Task prompt:
Wherever the word "structures" appears in the entries, copy the whole line.

Record extracts:
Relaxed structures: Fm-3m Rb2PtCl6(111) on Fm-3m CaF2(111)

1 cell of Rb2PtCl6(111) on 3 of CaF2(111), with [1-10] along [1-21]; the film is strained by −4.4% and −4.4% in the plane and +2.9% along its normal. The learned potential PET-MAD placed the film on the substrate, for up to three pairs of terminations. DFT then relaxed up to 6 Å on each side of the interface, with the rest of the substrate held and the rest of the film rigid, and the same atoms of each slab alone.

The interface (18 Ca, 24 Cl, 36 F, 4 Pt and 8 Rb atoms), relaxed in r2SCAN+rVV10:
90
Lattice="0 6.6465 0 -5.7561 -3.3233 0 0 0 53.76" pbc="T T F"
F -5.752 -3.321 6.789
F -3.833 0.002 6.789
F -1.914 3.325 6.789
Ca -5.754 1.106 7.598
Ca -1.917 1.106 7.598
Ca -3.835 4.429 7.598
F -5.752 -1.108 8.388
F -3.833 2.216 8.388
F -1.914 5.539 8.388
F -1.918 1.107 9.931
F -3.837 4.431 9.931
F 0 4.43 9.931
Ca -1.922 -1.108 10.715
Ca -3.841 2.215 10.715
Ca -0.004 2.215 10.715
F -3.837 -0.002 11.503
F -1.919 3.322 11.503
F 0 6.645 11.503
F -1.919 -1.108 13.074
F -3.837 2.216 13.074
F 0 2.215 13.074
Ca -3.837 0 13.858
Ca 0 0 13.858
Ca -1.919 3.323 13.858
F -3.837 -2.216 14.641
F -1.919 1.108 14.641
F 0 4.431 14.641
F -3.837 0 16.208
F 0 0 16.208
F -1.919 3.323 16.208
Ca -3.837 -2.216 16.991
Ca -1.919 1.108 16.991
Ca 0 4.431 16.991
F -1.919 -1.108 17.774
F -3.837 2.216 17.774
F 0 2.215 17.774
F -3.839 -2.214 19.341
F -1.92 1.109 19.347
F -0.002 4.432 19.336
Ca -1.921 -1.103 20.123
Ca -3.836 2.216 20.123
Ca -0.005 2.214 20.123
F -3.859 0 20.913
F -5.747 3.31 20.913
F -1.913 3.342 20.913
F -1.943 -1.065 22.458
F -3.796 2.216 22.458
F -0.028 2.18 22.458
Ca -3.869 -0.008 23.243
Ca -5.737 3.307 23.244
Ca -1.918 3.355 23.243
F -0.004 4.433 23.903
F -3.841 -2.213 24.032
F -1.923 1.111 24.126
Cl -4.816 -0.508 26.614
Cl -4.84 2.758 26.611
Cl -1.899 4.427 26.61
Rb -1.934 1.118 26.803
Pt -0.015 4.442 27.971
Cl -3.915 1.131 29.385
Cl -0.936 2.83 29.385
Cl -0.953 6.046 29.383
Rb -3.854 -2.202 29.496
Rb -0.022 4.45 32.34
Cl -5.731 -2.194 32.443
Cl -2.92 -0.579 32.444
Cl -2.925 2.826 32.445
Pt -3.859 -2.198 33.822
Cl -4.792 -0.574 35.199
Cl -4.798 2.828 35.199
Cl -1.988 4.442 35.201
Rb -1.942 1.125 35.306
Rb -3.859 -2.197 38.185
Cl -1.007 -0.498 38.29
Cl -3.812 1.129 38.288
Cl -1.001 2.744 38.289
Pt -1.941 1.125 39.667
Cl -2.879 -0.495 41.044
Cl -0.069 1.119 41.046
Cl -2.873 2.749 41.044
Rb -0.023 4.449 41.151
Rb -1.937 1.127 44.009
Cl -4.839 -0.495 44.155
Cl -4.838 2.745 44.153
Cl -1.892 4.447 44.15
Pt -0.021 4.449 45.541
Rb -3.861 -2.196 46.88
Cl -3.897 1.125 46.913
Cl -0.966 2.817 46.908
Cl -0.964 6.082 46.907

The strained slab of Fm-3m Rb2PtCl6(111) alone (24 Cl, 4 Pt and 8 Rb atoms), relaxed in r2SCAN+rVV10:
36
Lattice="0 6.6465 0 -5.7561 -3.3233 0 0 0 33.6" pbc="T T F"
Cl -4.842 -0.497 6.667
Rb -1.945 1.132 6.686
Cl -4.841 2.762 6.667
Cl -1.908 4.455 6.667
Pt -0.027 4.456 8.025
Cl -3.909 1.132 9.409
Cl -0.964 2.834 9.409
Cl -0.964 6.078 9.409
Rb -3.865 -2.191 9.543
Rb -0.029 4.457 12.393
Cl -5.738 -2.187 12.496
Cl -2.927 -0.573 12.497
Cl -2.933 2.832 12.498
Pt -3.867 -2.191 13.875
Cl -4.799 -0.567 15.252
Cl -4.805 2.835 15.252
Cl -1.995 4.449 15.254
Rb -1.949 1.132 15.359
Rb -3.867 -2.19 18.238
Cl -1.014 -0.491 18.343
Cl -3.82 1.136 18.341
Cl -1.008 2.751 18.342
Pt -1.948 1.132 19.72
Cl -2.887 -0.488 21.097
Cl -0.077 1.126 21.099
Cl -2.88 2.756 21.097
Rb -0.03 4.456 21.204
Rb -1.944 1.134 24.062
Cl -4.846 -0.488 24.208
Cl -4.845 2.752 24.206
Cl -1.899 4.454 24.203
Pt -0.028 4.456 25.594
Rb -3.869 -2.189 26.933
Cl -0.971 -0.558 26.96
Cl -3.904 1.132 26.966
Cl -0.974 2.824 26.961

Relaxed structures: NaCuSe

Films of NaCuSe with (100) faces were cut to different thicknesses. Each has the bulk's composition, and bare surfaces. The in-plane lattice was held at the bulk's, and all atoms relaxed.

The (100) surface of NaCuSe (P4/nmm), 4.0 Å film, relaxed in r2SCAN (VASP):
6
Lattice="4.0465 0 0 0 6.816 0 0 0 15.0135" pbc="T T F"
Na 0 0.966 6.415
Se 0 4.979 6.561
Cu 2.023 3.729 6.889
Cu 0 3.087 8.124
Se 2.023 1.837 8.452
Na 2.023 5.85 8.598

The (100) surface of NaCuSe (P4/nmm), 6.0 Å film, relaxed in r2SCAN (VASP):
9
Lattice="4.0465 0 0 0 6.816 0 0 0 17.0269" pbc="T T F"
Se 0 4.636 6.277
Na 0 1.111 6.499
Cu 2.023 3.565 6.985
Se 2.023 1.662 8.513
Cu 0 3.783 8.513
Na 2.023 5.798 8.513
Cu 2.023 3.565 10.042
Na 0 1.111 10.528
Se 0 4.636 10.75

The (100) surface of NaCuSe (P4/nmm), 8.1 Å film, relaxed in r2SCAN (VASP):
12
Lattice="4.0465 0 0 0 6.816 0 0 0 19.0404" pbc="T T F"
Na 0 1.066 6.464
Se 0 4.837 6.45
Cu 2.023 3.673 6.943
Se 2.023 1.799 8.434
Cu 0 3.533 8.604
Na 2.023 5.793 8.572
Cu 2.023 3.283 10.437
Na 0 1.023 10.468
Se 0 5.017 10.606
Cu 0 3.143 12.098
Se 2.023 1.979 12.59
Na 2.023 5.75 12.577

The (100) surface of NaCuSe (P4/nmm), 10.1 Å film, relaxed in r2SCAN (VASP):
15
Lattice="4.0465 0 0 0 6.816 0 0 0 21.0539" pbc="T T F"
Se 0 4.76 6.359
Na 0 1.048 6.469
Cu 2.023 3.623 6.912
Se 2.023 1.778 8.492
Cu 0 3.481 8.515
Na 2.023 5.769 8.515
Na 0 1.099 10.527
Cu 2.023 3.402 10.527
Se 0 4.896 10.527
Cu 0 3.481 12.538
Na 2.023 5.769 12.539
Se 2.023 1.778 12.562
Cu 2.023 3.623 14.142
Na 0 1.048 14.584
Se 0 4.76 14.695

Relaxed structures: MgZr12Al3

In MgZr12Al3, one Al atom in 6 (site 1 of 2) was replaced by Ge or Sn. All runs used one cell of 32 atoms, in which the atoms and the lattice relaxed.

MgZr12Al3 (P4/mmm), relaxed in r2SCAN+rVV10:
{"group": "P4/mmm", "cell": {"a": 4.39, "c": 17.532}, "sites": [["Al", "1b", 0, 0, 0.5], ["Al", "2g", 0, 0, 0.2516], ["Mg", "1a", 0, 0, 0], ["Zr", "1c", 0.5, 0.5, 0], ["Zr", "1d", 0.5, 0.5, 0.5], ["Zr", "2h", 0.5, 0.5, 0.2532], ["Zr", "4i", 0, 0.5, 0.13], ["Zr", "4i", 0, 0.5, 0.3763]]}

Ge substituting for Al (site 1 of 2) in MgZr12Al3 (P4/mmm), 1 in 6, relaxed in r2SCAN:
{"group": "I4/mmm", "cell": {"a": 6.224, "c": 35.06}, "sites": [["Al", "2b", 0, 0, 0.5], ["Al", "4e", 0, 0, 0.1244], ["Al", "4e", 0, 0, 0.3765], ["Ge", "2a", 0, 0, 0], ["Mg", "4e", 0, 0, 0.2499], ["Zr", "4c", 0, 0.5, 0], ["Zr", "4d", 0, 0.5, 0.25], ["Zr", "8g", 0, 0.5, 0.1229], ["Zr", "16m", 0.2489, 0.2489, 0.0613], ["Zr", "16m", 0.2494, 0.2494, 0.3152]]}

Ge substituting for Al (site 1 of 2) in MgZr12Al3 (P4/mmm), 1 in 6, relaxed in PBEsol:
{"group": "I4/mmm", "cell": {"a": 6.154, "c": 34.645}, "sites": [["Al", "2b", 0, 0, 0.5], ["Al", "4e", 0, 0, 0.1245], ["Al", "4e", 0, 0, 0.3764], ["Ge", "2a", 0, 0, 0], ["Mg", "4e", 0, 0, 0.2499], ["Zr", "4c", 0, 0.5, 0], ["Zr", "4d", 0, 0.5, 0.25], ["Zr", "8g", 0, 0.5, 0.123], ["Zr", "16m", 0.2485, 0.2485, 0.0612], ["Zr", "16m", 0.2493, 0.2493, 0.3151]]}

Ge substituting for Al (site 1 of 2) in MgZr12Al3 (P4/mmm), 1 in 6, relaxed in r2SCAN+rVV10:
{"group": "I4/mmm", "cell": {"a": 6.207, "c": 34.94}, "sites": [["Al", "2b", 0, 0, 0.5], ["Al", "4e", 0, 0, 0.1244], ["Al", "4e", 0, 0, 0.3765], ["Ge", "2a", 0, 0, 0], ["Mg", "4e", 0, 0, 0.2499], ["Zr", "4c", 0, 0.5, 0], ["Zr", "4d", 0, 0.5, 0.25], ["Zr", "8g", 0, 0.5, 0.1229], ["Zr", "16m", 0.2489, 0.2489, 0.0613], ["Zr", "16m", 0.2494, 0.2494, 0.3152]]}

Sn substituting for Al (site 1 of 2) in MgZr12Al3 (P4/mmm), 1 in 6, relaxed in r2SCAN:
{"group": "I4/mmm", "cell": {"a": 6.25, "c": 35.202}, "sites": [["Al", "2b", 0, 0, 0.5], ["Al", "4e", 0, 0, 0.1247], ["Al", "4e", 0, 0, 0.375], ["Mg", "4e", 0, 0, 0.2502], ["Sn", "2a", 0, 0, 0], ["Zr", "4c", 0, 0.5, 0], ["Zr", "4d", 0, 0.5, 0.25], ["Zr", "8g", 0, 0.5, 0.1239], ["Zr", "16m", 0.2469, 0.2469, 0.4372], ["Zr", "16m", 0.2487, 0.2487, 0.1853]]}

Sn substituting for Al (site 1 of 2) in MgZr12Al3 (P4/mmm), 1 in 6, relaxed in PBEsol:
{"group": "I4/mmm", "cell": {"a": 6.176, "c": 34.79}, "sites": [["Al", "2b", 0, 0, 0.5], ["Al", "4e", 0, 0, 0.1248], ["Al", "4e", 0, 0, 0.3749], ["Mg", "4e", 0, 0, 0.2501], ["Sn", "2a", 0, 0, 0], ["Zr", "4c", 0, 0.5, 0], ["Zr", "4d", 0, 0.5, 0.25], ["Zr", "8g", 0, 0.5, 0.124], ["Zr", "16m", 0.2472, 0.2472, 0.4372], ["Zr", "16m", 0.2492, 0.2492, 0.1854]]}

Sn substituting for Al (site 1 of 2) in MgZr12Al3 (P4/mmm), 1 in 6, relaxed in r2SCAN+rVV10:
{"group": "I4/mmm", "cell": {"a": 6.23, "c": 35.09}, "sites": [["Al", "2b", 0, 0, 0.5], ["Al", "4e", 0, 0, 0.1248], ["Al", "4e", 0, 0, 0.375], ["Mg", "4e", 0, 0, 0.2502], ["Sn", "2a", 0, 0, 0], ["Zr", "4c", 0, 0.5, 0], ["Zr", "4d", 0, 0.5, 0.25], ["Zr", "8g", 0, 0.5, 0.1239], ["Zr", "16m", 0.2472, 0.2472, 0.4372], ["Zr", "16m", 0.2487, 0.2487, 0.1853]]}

Your response:
Relaxed structures: Fm-3m Rb2PtCl6(111) on Fm-3m CaF2(111)
Relaxed structures: NaCuSe
Relaxed structures: MgZr12Al3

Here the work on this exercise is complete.